> [WHAT IS NEEDED] In the data below, how many lines contain the string "HISS"? Give only the number.

Extracted records
· · ·
AuPd12Sb3 [P4/mmm] by DFT-r2SCAN → total magnetic moment per atom 0.00 μB per atom
YPd [Pnma], (101) surface by DFT-r2SCAN → E_surf 1.15 J m⁻²
AlIn3O6 [R-3] by DFT-r2SCAN → formation enthalpy -2.20 eV per atom
CdGa2Se4 (cadmium selenogallate) [Pc] by r²SCAN+rVV10 → mean atomic volume 25.5 Å3/atom [lab value: CdGa2Se4 (I-4): volume = 25.28 Å³/atom (diffraction)]
B2CrO6 [P21] by r²SCAN+rVV10 → computed Eg 2.48 eV
F6Li2Nb [P-31m] by DFT-r2SCAN (remark: the magnetic order is undecided) → maximum local magnetic moment 0.50 Bohr magnetons, magnetisation μ0M 0.12 T, lowest energy among non-FM spin configurations, referenced to FM 0.0 meV per magnetic atom
Mg6ZnAlSbTe7 [Pm], start: r²SCAN by GW (G₀W₀@r²SCAN) → computed Eg 3.13 eV
AcCaGe3 [Cmcm] by DFT-r2SCAN → formation enthalpy -0.70 eV per atom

Formula, Symmetry, Case, Theory, Remark, Result, experiment
CaAt2, "P-3m1, #164", +3% (0001) biaxial strain, HSE06+D3, -, calculated min. direct gap 3.665 eV; reciprocal of the direction-averaged inverse hole effective mass 0.597 m_0; energy relative to the unstrained structure 6.960 meV per atom; avg. in-plane stress (+ = tension) 0.816 GPa, -
UTcC2, Pnma, -, HSE12, -, calculated band-gap energy 0.00 eV, -
Ga2Al4IrCe, "P4/mmm, #123", using the CeIrAl4Si2 cell parameters, PBEsol, "doubtful: the average over energy may be far from the value at the Fermi level itself, and can even change the other way", density of states N(E) averaged over approximately E_F ± 0.2 eV 0.776 states/eV per atom, -
WFeCl7, "P1, #1", -, PET-OMat-S+D3(BJ) (machine-learned potential), -, frequency of the lowest Γ-point optical mode (negative values denote imaginary frequencies) 40.30 cm⁻¹, -
RhSeSO8, Cm, at 4 GPa, r2SCAN+D3(BJ), -, net magnetic moment μ 0.09 μB per atom, -
SnTaZrSe6, "Cm, #8", -, r2SCAN+rVV10, -, incompressibility 34 GPa, -
SrPtGa2Si, I4mm, at 10 GPa, SevenNet-l3i5 (machine-learned potential), -, volume 18.1 Å³ per atom, -
Sc3CoCu2, P4/mmm, -, vdW-DF-C09, -, net magnetic moment μ 0.02 μB per atom, -
B2S2O9, "C2, #5", "+1.5% (001) biaxial strain, out-of-plane dimension fixed", mTASK, -, reciprocal of the direction-averaged inverse hole effective mass 3.020 m_0, -
SiH8, I-4m2, at 0.5 GPa, rev-vdW-DF2, doubtful, electron effective mass m* 0.79 m_0, -
Sc5SeP4, R-3m, -, r²SCAN, -, heat of formation -1.79 eV per atom, -
Fe2Y3B2N3, "I4/mmm, #139", ferromagnetic (101) planes stacked antiferromagnetically, MS1, -, net magnetic moment μ 0.00 μB per atom, -
Co4Pd, "I4/m, #87", -, PBEsol, -, ρ 10.04 g/cm^3; ⟨d_NN⟩ 2.430 angstrom; length of lattice vector a 5.627 angstrom; unit-cell parameter c 3.576 angstrom; ⟨d⟩ from the Pd site to its 12 NNs 2.540 angstrom, -
Al2Ag2Co, "R3m, #160", FM, r2SCAN-L, -, net magnetic moment μ 0.27 μB per atom, -
Nb4HfSe7Te3, "P3m1, #156", -, LAK, doubtful: it includes the strain energy of another functional's geometry, heat of formation -0.82 eV per atom, -
C14H24Si2, C2/m, at 1 GPa, HISS, doubtful, electron effective mass m* 1.97 m_0, -
K2S3, "Cmc2_1, #36", +2.4% [100] uniaxial strain, PBEsol, -, maximum first-shell K–neighbour separation r_max 3.571 angstrom; ⟨ε_⊥⟩ -0.696 %, -
SnCa6SiNF, "F-43m, #216", -, PBEsol, -, heat of formation -1.24 eV per atom, -
Cr2W3Ta3, "Immm, #71", using the Ta3W3Mo2 cell parameters, r2SCAN+rVV10, -, density of states N(E) averaged over approximately E_F ± 0.2 eV 0.604 states/eV per atom, -
Pd3S, "Cmcm, #63", +1.5% [100] uniaxial strain, r²SCAN, -, length of lattice vector a 7.469 angstrom; cell parameter along the b axis 5.333 angstrom; unit-cell parameter c 6.335 angstrom; ρ 9.247 g/cm^3; ⟨d_NN⟩ 2.317 angstrom; d_min(S–first shell) 2.295 angstrom, "unstrained Pd3S (Ama2): density 9.57 g/cm³ (single crystal, calculated from measured cell, X-ray)"
MoPt2-type Pt2V, -, -, HSE06, -, density of states N(E) averaged over approximately E_F ± 0.2 eV 0.488 states/eV per atom; mean Fermi velocity ⟨v_F⟩ 6.576 10⁵ m/s, -
GeSi12C, "R3m, #160", -, MACE-MPA-0 (machine-learned potential), -, C44 40.76 GPa; isotropic Poisson ratio (VRH) 0.279; Vickers hardness (empirical model) 6.868 GPa; v_L (polycrystal) 7.563 km/s; aggregate shear-wave velocity V_S 4.188 km/s; Debye temperature derived from elastic moduli 518.0 K, -
MgCd4S4Te, R3m, -, HISS, -, calculated band-gap energy 1.20 eV, -
orthorhombic perovskite TiMgO3, -, -, HSE06, -, onset energy of strong light absorption (abs. coeff. 10/μm) 4.261 eV; optical reflectance for 589 nm light 15.42 %; refractive index at 589 nm 2.293; optical extinction coefficient at a wavelength of 589 nm 0.000; refractive index at 193 nm 1.595; optical extinction coefficient at a wavelength of 193 nm 1.614, "TiMgO3 (geikielite (hexagonal), R-3): refractive index 2.19 (mean index)"
ordered Mg0.25Cd0.25Hg0.5Se, "R3m, #160", "R3m ordered phase, 30% dissimilar pairs", HSE06, -, calculated band-gap energy 0.71 eV, -
Rh, Fm-3m, "+2% uniaxial strain along [110], other dimensions held", HSE06, -, density of states N(E) averaged over approximately E_F ± 0.2 eV 0.917 states/eV per atom; mean Fermi velocity ⟨v_F⟩ 7.734 10⁵ m/s, -
GaFe5, "P4/mmm, #123", using the Fe5Si cell parameters, r²SCAN, -, incompressibility 193 GPa, -
Cd5Mg2Se2Te5, R3m, -, SevenNet-l3i5+D3(BJ) (machine-learned potential), without LO-TO splitting, highest-frequency Γ mode without LO–TO splitting 261 cm⁻¹, -
Hf3ZrN4O2, Amm2, -, r²SCAN, -, length of lattice vector a 5.641 angstrom; cell parameter along the b axis 5.641 angstrom; unit-cell parameter c 10.88 angstrom; ρ 6.855 g/cm^3; ⟨d_NN⟩ 2.018 angstrom, -
CoIrScGe, "F-43m, #216", using the ScIrCoSn cell parameters, PBEsol, -, net magnetic moment μ 0.26 μB per atom, -
ordered Ge0.75Si0.25C, "P-6m2, #187", -, r2SCAN+rVV10, -, volume 15.1 Å³ per atom, -
NbAg2CuS3Te, "Cm, #8", "Cm ordered phase, 50% dissimilar pairs", WC, doubtful: it includes the strain energy of another functional's geometry, heat of formation -0.41 eV per atom, -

{"formula": "K4BN2Cl", "sg": "Cmmm, No. 65", "case": "treated as non-magnetic", "xc": "r2SCAN", "average volume per atom [Å^3/atom]": 22.6}
{"formula": "Li6O2(O2)", "sg": "C2/m", "xc": "r2SCAN", "average volume per atom [Å^3/atom]": 8.3}
{"formula": "Ca15CrMn2Bi6N6", "sg": "P4/mmm, No. 123", "xc": "r2SCAN+rVV10", "average volume per atom [Å^3/atom]": 21.7}
{"formula": "Ta2Zn4N", "sg": "P-6, No. 174", "xc": "PBEsol", "average volume per atom [Å^3/atom]": 13.6}
{"formula": "LaY3O6", "sg": "Ia-3, No. 206", "case": "treated as non-magnetic", "xc": "r2SCAN+rVV10", "average volume per atom [Å^3/atom]": 15.6}
{"formula": "FeIn2Th4RuAs2O10", "sg": "P-4m2, No. 115", "xc": "r2SCANh", "average volume per atom [Å^3/atom]": 16.4}
{"formula": "Rb4KBaMg8Ga8(NO)F48·2H2O", "sg": "P1, No. 1", "xc": "r2SCAN", "average volume per atom [Å^3/atom]": 13.8}
{"formula": "K2ReCl2F4", "sg": "C2/m, No. 12", "xc": "r2SCAN", "average volume per atom [Å^3/atom]": 19.4}
{"formula": "LaGeO2(PO4)", "sg": "P-1", "xc": "r2SCAN+rVV10", "average volume per atom [Å^3/atom]": 12.4}
{"formula": "Fe4SnSe3S2", "sg": "C2/c, No. 15", "xc": "r2SCAN+rVV10", "average volume per atom [Å^3/atom]": 22.5}
{"formula": "Mo2OF4", "sg": "Cc, No. 9", "xc": "r2SCAN+U", "average volume per atom [Å^3/atom]": 13.3}
{"formula": "ZnSi2Bi2", "sg": "R-3m, No. 166", "xc": "r2SCAN+rVV10", "average volume per atom [Å^3/atom]": 25.3}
· · ·
> [EXPECTED ANSWER] 2